Just a quick note. Last year we all watched Catwoman twist her spine into impressive new shapes previously unseen by man. But we’re in 2013 now, and it’s time to prove that men are just as capable of contorting themselves into extinction.

wolvspine

This is the variant cover for All-New X-Men #7, from Nick Bradshaw. Another incredibly talented artist, just like Guillem March all those months ago, who here struggles to manage composition and anatomy. Don’t even try to work out what’s going on with Wolverine’s spine here, you guys. It’s a law of its own.

It’s a lovely cover otherwise, though.

14 COMMENTS

  1. I don’t really see the problem here. You can pivot your hips 90 degrees. Looks pretty plausible and dynamic to me. I’m not sure you know as much about anatomy as you think you do.

  2. Are you sure that Bradshaw isn’t deliberately quoting March here? That pose looks exactly the same as the one Catwoman was stuffed into.

  3. If he can show up in as many marvel tiles ah he does, like some mutant time lord, I guess he can do impossible posses too.

  4. I’m still waiting for a columnist to realize that Spider-Man, Nightwing, Deadpool and Nightcrawler have all been in far more ridiculously impossible poses than any allegedly sexist cover of recent years.

  5. Wow LT, you’re totally correct! All those shots of Nightcrawler strategically framed to show off his taut Teutonic buttocks and perky pecs in the same shot. And now that I think of it, I’m pretty sure one of those McFarlane Spider-Man covers featured his package, pecs, and butt all at the same time. In retrospect, that’s probably why I felt so dirty after buying multiple copies. As for Deadpool, he’s a little after my time. But oh boy, that Creeper! Dirty, dirty Ditko.

  6. Wolverine does a lot of yoga and pilates. ;) In a universe where adamantium laced skeletons and healing factors exist, a few implausible poses seem within the realm of suspending one’s disbelief. Stretch your imagination.

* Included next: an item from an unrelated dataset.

0.4929], ["Ga", 0.6667, 0.8333, 0.4929], ["Ga", 0.5, 0.0, 0.4929], ["Ga", 0.6667, 0.3333, 0.4929], ["Ga", 0.8333, 0.6667, 0.4929], ["Ga", 0.8333, 0.1667, 0.4929], ["N", 0.1667, 0.6667, 0.4791], ["N", 0.3333, 1.0, 0.4791], ["N", 0.1667, 0.1667, 0.4791], ["N", 0.3333, 0.5, 0.4791], ["N", 0.5, 0.8333, 0.4791], ["N", 0.5, 0.3333, 0.4791], ["N", 0.6667, 0.6667, 0.4791], ["N", 0.8333, 1.0, 0.4791], ["N", 0.6667, 0.1667, 0.4791], ["N", 0.8333, 0.5, 0.4791], ["N", 0.0, 0.8333, 0.4791], ["N", 1.0, 0.3333, 0.4791], ["Ga", 0.1667, 0.6667, 0.4369], ["Ga", 0.3333, 1.0, 0.4369], ["Ga", 0.1667, 0.1667, 0.4369], ["Ga", 0.3333, 0.5, 0.4369], ["Ga", 0.5, 0.8333, 0.4369], ["Ga", 0.5, 0.3333, 0.4369], ["Ga", 0.6667, 0.6667, 0.4369], ["Ga", 0.8333, 1.0, 0.4369], ["Ga", 0.6667, 0.1667, 0.4369], ["Ga", 0.8333, 0.5, 0.4369], ["Ga", 0.0, 0.8333, 0.4369], ["Ga", 1.0, 0.3333, 0.4369], ["N", 0.0, 0.5, 0.4231], ["N", 0.1667, 0.8333, 0.4231], ["N", 0.0, 0.0, 0.4231], ["N", 0.1667, 0.3333, 0.4231], ["N", 0.3333, 0.6667, 0.4231], ["N", 0.3333, 0.1667, 0.4231], ["N", 0.5, 0.5, 0.4231], ["N", 0.6667, 0.8333, 0.4231], ["N", 0.5, 0.0, 0.4231], ["N", 0.6667, 0.3333, 0.4231], ["N", 0.8333, 0.6667, 0.4231], ["N", 0.8333, 0.1667, 0.4231], ["Ga", 0.0, 0.5, 0.3809], ["Ga", 0.1667, 0.8333, 0.3809], ["Ga", 0.0, 0.0, 0.3809], ["Ga", 0.1667, 0.3333, 0.3809], ["Ga", 0.3333, 0.6667, 0.3809], ["Ga", 0.3333, 0.1667, 0.3809], ["Ga", 0.5, 0.5, 0.3809], ["Ga", 0.6667, 0.8333, 0.3809], ["Ga", 0.5, 0.0, 0.3809], ["Ga", 0.6667, 0.3333, 0.3809], ["Ga", 0.8333, 0.6667, 0.3809], ["Ga", 0.8333, 0.1667, 0.3809], ["N", 0.1667, 0.6667, 0.3671], ["N", 0.3333, 1.0, 0.3671], ["N", 0.1667, 0.1667, 0.3671], ["N", 0.3333, 0.5, 0.3671], ["N", 0.5, 0.8333, 0.3671], ["N", 0.5, 0.3333, 0.3671], ["N", 0.6667, 0.6667, 0.3671], ["N", 0.8333, 1.0, 0.3671], ["N", 0.6667, 0.1667, 0.3671], ["N", 0.8333, 0.5, 0.3671], ["N", 0.0, 0.8333, 0.3671], ["N", 1.0, 0.3333, 0.3671], ["H", 0.3333, 1.0, 0.3451], ["H", 0.1667, 0.1667, 0.3451], ["H", 0.3333, 0.5, 0.3451], ["H", 0.5, 0.8333, 0.3451], ["H", 0.6667, 0.6667, 0.3451], ["H", 0.6667, 0.1667, 0.3451], ["H", 0.8333, 0.5, 0.3451], ["H", 0.0, 0.8333, 0.3451], ["H", 1.0, 0.3333, 0.3451], ["Ga", 0.0027, 0.4986, 1.0], ["Ga", 0.164, 0.832, 0.9995], ["Ga", 0.0101, 0.0018, 0.9997], ["Ga", 0.1669, 0.3317, 0.0008], ["Ga", 0.3364, 0.6667, 0.9994], ["Ga", 0.3417, 0.1728, 0.9987], ["Ga", 0.4988, 0.5006, 0.003], ["Ga", 0.6743, 0.8351, 0.9968], ["Ga", 0.5026, 0.002, 0.0015], ["Ga", 0.6699, 0.333, 0.001], ["Ga", 0.8296, 0.6599, 0.0014], ["Ga", 0.8365, 0.1669, 0.9985], ["N", 0.1697, 0.6682, 0.0131], ["N", 0.332, 0.9981, 0.0135], ["N", 0.1728, 0.1679, 0.0138], ["N", 0.3318, 0.5007, 0.0146], ["N", 0.5059, 0.8334, 0.0126], ["N", 0.5049, 0.3363, 0.015], ["N", 0.6681, 0.6698, 0.014], ["N", 0.8391, 0.0004, 0.0121], ["N", 0.6717, 0.1673, 0.0141], ["N", 0.8371, 0.4987, 0.0142], ["N", 0.9974, 0.8293, 0.0138], ["N", 0.9997, 0.3317, 0.0142], ["Ga", 0.1673, 0.6672, 0.0555], ["Ga", 0.3327, 0.9998, 0.0556], ["Ga", 0.1678, 0.1669, 0.0558], ["Ga", 0.3327, 0.5003, 0.0564], ["Ga", 0.5013, 0.833, 0.0553], ["Ga", 0.5002, 0.333, 0.0564], ["Ga", 0.6672, 0.6683, 0.0561], ["Ga", 0.8338, 0.9999, 0.055], ["Ga", 0.6681, 0.167, 0.0561], ["Ga", 0.834, 0.4997, 0.0562], ["Ga", 1.0, 0.8331, 0.0559], ["Ga", 0.9996, 0.3329, 0.0559], ["N", 0.0, 0.5, 0.0698], ["N", 0.1667, 0.8333, 0.0698], ["N", 0.0, 0.0, 0.0698], ["N", 0.1667, 0.3333, 0.0698], ["N", 0.3333, 0.6667, 0.0698], ["N", 0.3333, 0.1667, 0.0698], ["N", 0.5, 0.5, 0.0698], ["N", 0.6667, 0.8333, 0.0698], ["N", 0.5, 0.0, 0.0698], ["N", 0.6667, 0.3333, 0.0698], ["N", 0.8333, 0.6667, 0.0698], ["N", 0.8333, 0.1667, 0.0698], ["Ga", 0.0, 0.5, 0.112], ["Ga", 0.1667, 0.8333, 0.112], ["Ga", 0.0, 0.0, 0.112], ["Ga", 0.1667, 0.3333, 0.112], ["Ga", 0.3333, 0.6667, 0.112], ["Ga", 0.3333, 0.1667, 0.112], ["Ga", 0.5, 0.5, 0.112], ["Ga", 0.6667, 0.8333, 0.112], ["Ga", 0.5, 0.0, 0.112], ["Ga", 0.6667, 0.3333, 0.112], ["Ga", 0.8333, 0.6667, 0.112], ["Ga", 0.8333, 0.1667, 0.112], ["N", 0.1667, 0.6667, 0.1258], ["N", 0.3333, 1.0, 0.1258], ["N", 0.1667, 0.1667, 0.1258], ["N", 0.3333, 0.5, 0.1258], ["N", 0.5, 0.8333, 0.1258], ["N", 0.5, 0.3333, 0.1258], ["N", 0.6667, 0.6667, 0.1258], ["N", 0.8333, 1.0, 0.1258], ["N", 0.6667, 0.1667, 0.1258], ["N", 0.8333, 0.5, 0.1258], ["N", 0.0, 0.8333, 0.1258], ["N", 1.0, 0.3333, 0.1258], ["Ga", 0.1667, 0.6667, 0.168], ["Ga", 0.3333, 1.0, 0.168], ["Ga", 0.1667, 0.1667, 0.168], ["Ga", 0.3333, 0.5, 0.168], ["Ga", 0.5, 0.8333, 0.168], ["Ga", 0.5, 0.3333, 0.168],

  7. I’ve always wondered how you coat a person’s skeleton with metal while it’s still inside the body, leaving the person alive at the end. Do you have to open every limb, peel off the scalp, full chest cavity spread, etc.? Or is there a way to pour it through the muscles and nerve endings and such without getting a mess all over everything? For that matter, since it’s the hardest metal known, wouldn’t it be really, really hot in molten form? Does he have metal on the inside of his skull? Are the three tiny bones in the ear covered with the stuff? If so, how does he keep his balance? While I’m at it, why don’t the people involved in this patent and market this amazing technology? how does Wolverine ever get on a commercial airlines? I wonder about things.